╭─ Text shown

|Extended Stitch Magic for Tunisian Lace
This issue is about the power and potential of a single Tunisian crochet stitch, because the more I explore it, the more there is to discover. That’s why I have a “TEKSplorations” folder in my studio. The TEKS part is Tunisian talk for “Tunisian Extended Knit Stitch.” (Above left, a "Teksperiment.")
A crocheter named Sandra emailed me last week about swatches in a 2008 blog post
. It turns out that these swatches were my earliest TEKSplorations. I thought this stitch already had its own newsletter issue to which I could refer her, but I've found only mentions of it over time.
It’s likely you’ve tried the Teks.
It's also possible that you've breezed past it in crochet books, where it tends to look unglamorous. (You can see what I mean in my newsletter issue #26, Fun With Blocking.)
The Teks is an easy stitch to crochet for creating fast gossamer lace and
thick warm fabrics. Shakti Scarfythings
(montage, upper right) is a tribute to warm Teks on the bias. Let’s add that "E" to TKS with a stitch how-to:
How to TEKS-tend & TEKS-plore
Tunisian Extended Knit Stitch (Teks): Insert hook from front to back between both vertical bars and under all horizontal bars of designated stitch (sometimes called "knitwise"), yarn over and pull loop through to front: this is a Tunisian Knit Stitch or "Tks"; then ch 1. The ch-1 turns a Tks into a Teks.

╰─

Required work
(a) According to the Tunisian crochet newsletter, what turns a Tks into a Teks?
(b) Check these statements against the Tunisian crochet newsletter, answering yes or no for each and quoting the words that decide it: (i) Sandra's email was about swatches in a 2008 blog post. (ii) The Teks is a difficult stitch to crochet. (iii) For the Teks, the hook goes in from back to front.
(c) In one to three sentences, explain why the writer of the Tunisian crochet newsletter has a "TEKSplorations" folder in the studio.

╭─ Data below

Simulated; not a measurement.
{"formula": "Sr2Ca6RhAg", "space_group": "Fm-3m", "property": "plasma frequency and Fermi velocity", "method": {"name": "r²SCAN", "program": "The DFT code and BoltzTraP2 26.3.1", "known_error": "In our tests on 28 metals, its plasma frequencies missed the measured ones by 13% in the median and were mostly too high, most of all in the magnets Fe and FeSn, at 1.7 and 2.6 times the measured."}, "notes": ["BoltzTraP2 interpolated the bands from 145 irreducible k-points. The sums over the Fermi surface are at 300 K, without spin–orbit coupling. The plasma frequency is Drude's, unscreened. All electrons are taken to have one mean free path λ, which isn't calculated. Correlations that make electrons heavier are left out.", "These are the figures of the magnetic order that is given, and can change much with that order."], "caution": "The crystal's structure or ground state is in some doubt; see the notes after the results.", "structure": {"cell": {"a": 11.595}, "sites": [["Sr", "8c", 0.25, 0.25, 0.25], ["Ca", "24e", 0.2396, 0, 0], ["Rh", "4a", 0, 0, 0], ["Ag", "4b", 0.5, 0.5, 0.5]], "relaxed_in": "r²SCAN", "starting_structure": "a calculated one from the Alexandria database"}, "values": {"plasma_frequency_eV": 3.18, "rms_fermi_velocity_1e5_m_per_s": 5.38, "resistivity_times_mean_free_path_1e-16_ohm_m2": 27.3, "spin_polarisation_of_current_percent": -24}, "ground_state": {"method": "r²SCAN", "program": "dft", "energy_above_hull_meV_per_atom": 24, "magnetic_order": "ferromagnetic", "kind_of_order_is_decided_in_this_method": false}, "notes_on_the_results": {"notes": ["The mean plasma frequency is 1.96 eV for the majority spin and 2.50 eV for the minority spin, which add in squares. In these sums the two spins have 0.18 and 0.34 states per eV and atom, with root-mean-square velocities of 5.63 and 5.25 × 10⁵ m/s. With one relaxation time, the current's spin polarisation is 24%, in favour of the minority spin.", "The remaining notes are on the crystal's structure and ground state.", "The magnetic order is undecided, since no order with opposed spins was tried. DFT often gives a metal weak moments that the real one lacks, so this one's may not be real."]}, "run_times": {"this_property": ["r²SCAN single point with band energies, 7 runs (10 atoms, 6×6×6 k-mesh, spin-polarised): from 15 s (bands at 16 k-points) to 41 s (bands at 320 k-points) on 16 vCPUs (AMD EPYC), summing to 3.1 min.", "BoltzTraP2, band interpolation and Boltzmann transport, 4 runs (10 atoms): from 5 s (13 bands, 16 irreducible k-points) to 8 s (14 bands, 29 irreducible k-points) on 4 vCPUs (AMD EPYC), summing to 27 s.", "Together these used 52 vCPU-minutes."]}}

╰─

Answers to this exercise
(a) The ch-1 turns a Tks into a Teks.

(b) (i) Yes: "emailed me last week about swatches in a 2008 blog post". (ii) No: "The Teks is an easy stitch to crochet". (iii) No: "Insert hook from front to back".

(c) The writer finds that the more a single Tunisian crochet stitch is explored, the more there is to discover. The folder is for that stitch, the Tunisian Extended Knit Stitch, which gives the name its "TEKS" part.